Scaling Online Distributionally Robust Reinforcement Learning: Sample-Efficient Guarantees with General Function Approximation
Debamita Ghosh, George K. Atia, Yue Wang
TL;DR
The paper tackles the challenge of deploying RL under environmental shifts by formulating online distributionally robust RL with TV-divergence uncertainty and general function approximation. It introduces Robust Fitted Learning with TV-Divergence Uncertainty Set (RFL-TV), a dual-robust operator-based method that uses global confidence sets and a dual network to drive exploration, achieving a near-optimal sublinear regret bound that scales to large state-action spaces via a robust coverability metric. Theoretical contributions include a regret bound and sample complexity that depend on the robust coverability constant and are near-optimal in the linear TV-RMDP setting, along with a novel dual-optimization framework for robust Bellman equations.

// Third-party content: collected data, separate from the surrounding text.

crystal & symmetry & system & method & remark & IP [eV] & measured \\
\hline
tetragonal Ca$_2$AsH & P4/nmm, no. 129 & (100) surface plane, slab thickness = 8.7 Å & r2SCAN+rVV10 & - & 3.1 & - \\
LaSO & Cmce & (110) surface, 10.7 Å film & PBEsol+D3(BJ) & - & 3.5 & - \\
monoclinic Eu$_2$CN$_2$Cl$_2$ & C2/m, no. 12 & (100) surface plane, slab thickness = 9.4 Å & HSE12 & - & 3.5 & - \\
monoclinic AgGe$_2$As$_3$ & Cc, no. 9 & (010) surface plane, slab thickness = 12.2 Å & DFT-HSE06 & - & 4.9 & - \\
rhombohedral CdI$_2$ & R-3m, no. 166 & two-dimensional structure, number of layers: 4 & SCAN+rVV10 & - & 6.6 & - \\
rhombohedral La$_2$FePdO$_6$ & R-3, no. 148 & (11-20) surface plane, slab thickness = 5.6 Å & r2SCAN+rVV10 & not the ground state & 5.3 & - \\
orthorhombic Ag$_2$GeS$_2$Se & Cmc2$_1$, no. 36 & (110) surface plane, slab thickness = 12.0 Å & DFT-PBEsol & - & 5.5 & - \\
tetragonal Cs$_2$ReFBr$_5$ & I4mm, no. 107 & (100) surface plane, slab thickness = 3.7 Å & r2SCAN+D3(BJ) & not the ground state & 5.7 & - \\
trigonal RbGeO$_6$I & P312, no. 149 & (11-20) surface plane, slab thickness = 10.1 Å & DFT-PBEsol & - & 6.5 & - \\
rhombohedral Mg$_2$Cd$_3$S$_4$Se & R3m, no. 160 & (11-20) surface plane, slab thickness = 8.2 Å & TPSS & - & 6.0 & - \\
brookite TiO$_2$ & - & (010) surface plane, slab thickness = 9.2 Å & DFT-HSE06 & - & 9.0 & TiO2 (anatase, I41/amd): ionisation energy = 7.3 eV (valence band maximum relative to vacuum) \\
orthorhombic GeSi$_3$ & Pmmn, no. 59 & (100) surface plane, slab thickness 11.7 Å, H-passivated & DFT-PBEsol & - & 4.5 & - \\
rhombohedral Sn$_3$S$_4$Se$_2$ & R3, no. 146 & two-dimensional structure, number of layers: 2 & DFT (LDA) & doubtful & 6.3 & - \\
tetragonal Pb$_3$SnSe$_4$ & I4/mmm, no. 139 & (100) surface plane, slab thickness = 6.1 Å & BEEF-vdW & - & 4.5 & - \\
HgZnSe$_2$ & - & thin film exposing the (100) face, thickness ≈ 11 Å, indexed as {10-10} in the underlying hexagonal cell & SCAN+rVV10 & - & 5.7 & - \\
rhombohedral BaSrPBr & R3m, no. 160 & (11-20) surface plane, slab thickness = 9.0 Å & DFT-r2SCAN & - & 3.3 & - \\
triclinic NiCO$_5$ & P1, no. 1 & two-dimensional structure, 1L & DFT-HSE06 & doubtful: the run may have ended in a false, metastable or unconverged electronic or spin state & 6.6 & - \\
orthorhombic Tl$_2$Cu$_2$GeTe$_4$ & Fmm2, no. 42 & (110) surface plane, slab thickness = 16.5 Å & DFT-r2SCAN & - & 5.0 & - \\
rhombohedral MgCdSeTe & R3m, no. 160 & (11-20) surface plane, slab thickness = 4.4 Å & DFT-r2SCAN & - & 6.1 & - \\
monoclinic YBiO$_4$ & C2/c, no. 15 & (010) surface plane, slab thickness = 16.6 Å & vdW-DF3-opt2 & - & 7.3 & - \\
Sn2Ge3S2Se3 & Cm & (010) surface, 5.9 Å film & DFT-HSE06 & - & 4.8 & - \\
cubic RbKMnF$_6$ & F-43m, no. 216 & (110) surface plane, slab thickness = 11.8 Å & DFT-r2SCAN & - & 8.0 & - \\
hexagonal In$_3$P$_2$As & P6$_3$mc, no. 186 & (10-10) surface plane, slab thickness = 7.3 Å & DFT-r2SCAN & - & 5.2 & - \\
monoclinic TiGeN$_2$O & Cc, no. 9 & (010) surface plane, slab thickness = 6.0 Å & HISS & - & 6.6 & - \\
tetragonal Pb$_2$SSe & P4/nmm, no. 129 & (001) surface plane, slab thickness = 12.3 Å & DFT-r2SCAN & - & 4.6 & - \\
rhombohedral Ca$_2$SCl$_2$ & R-3m, no. 166 & two-dimensional structure, number of layers: 2 & HSE06+D3 & - & 7.8 & - \\
monoclinic KNaTl$_2$O$_2$ & Cm, no. 8 & (010) surface plane, slab thickness = 5.3 Å & r2SCAN+D3(BJ)-ATM & - & 3.4 & - \\
Ga3N2P & P3m1 & (11-20) surface, 10.2 Å film & HSE12 & - & 5.2 & - \\
SrO2 & Immm & (100) surface, 14.7 Å film & r2SCAN+D3(BJ)-ATM & - & 3.4 & - \\
orthorhombic CdHg$_4$SSe$_4$ & Imm2, no. 44 & (010) surface plane, slab thickness = 6.5 Å & DFT-HSE06 & - & 5.8 & - \\
monoclinic In$_2$Ga$_2$S$_3$Se$_3$ & C2, no. 5 & (100) surface plane, slab thickness = 9.5 Å & DFT-r2SCAN & - & 6.0 & - \\
matlockite-type BiOCl & - & two-dimensional structure, 1L & rev-vdW-DF2 & - & 7.6 & - \\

Empirical results on CartPole demonstrate strong robustness to action and dynamics perturbations, validate the computational viability of online DR-RL with function approximation, and show favorable comparisons to tabular and non-robust baselines across a spectrum of perturbations.
Abstract
The deployment of reinforcement learning (RL) agents in real-world applications is often hindered by performance degradation caused by mismatches between training and deployment environments. Distributionally robust RL (DR-RL) addresses this issue by optimizing worst-case performance over an uncertainty set of transition dynamics. However, existing work typically relies on substantial prior knowledge-such as access to a generative model or a large offline dataset-and largely focuses on tabular methods that do not scale to complex domains. We overcome these limitations by proposing an online DR-RL algorithm with general function approximation that learns an optimal robust policy purely through interaction with the environment, without requiring prior models or offline data, enabling deployment in high-dimensional tasks. We further provide a theoretical analysis establishing a near-optimal sublinear regret bound under a total variation uncertainty set, demonstrating the sample efficiency and effectiveness of our method.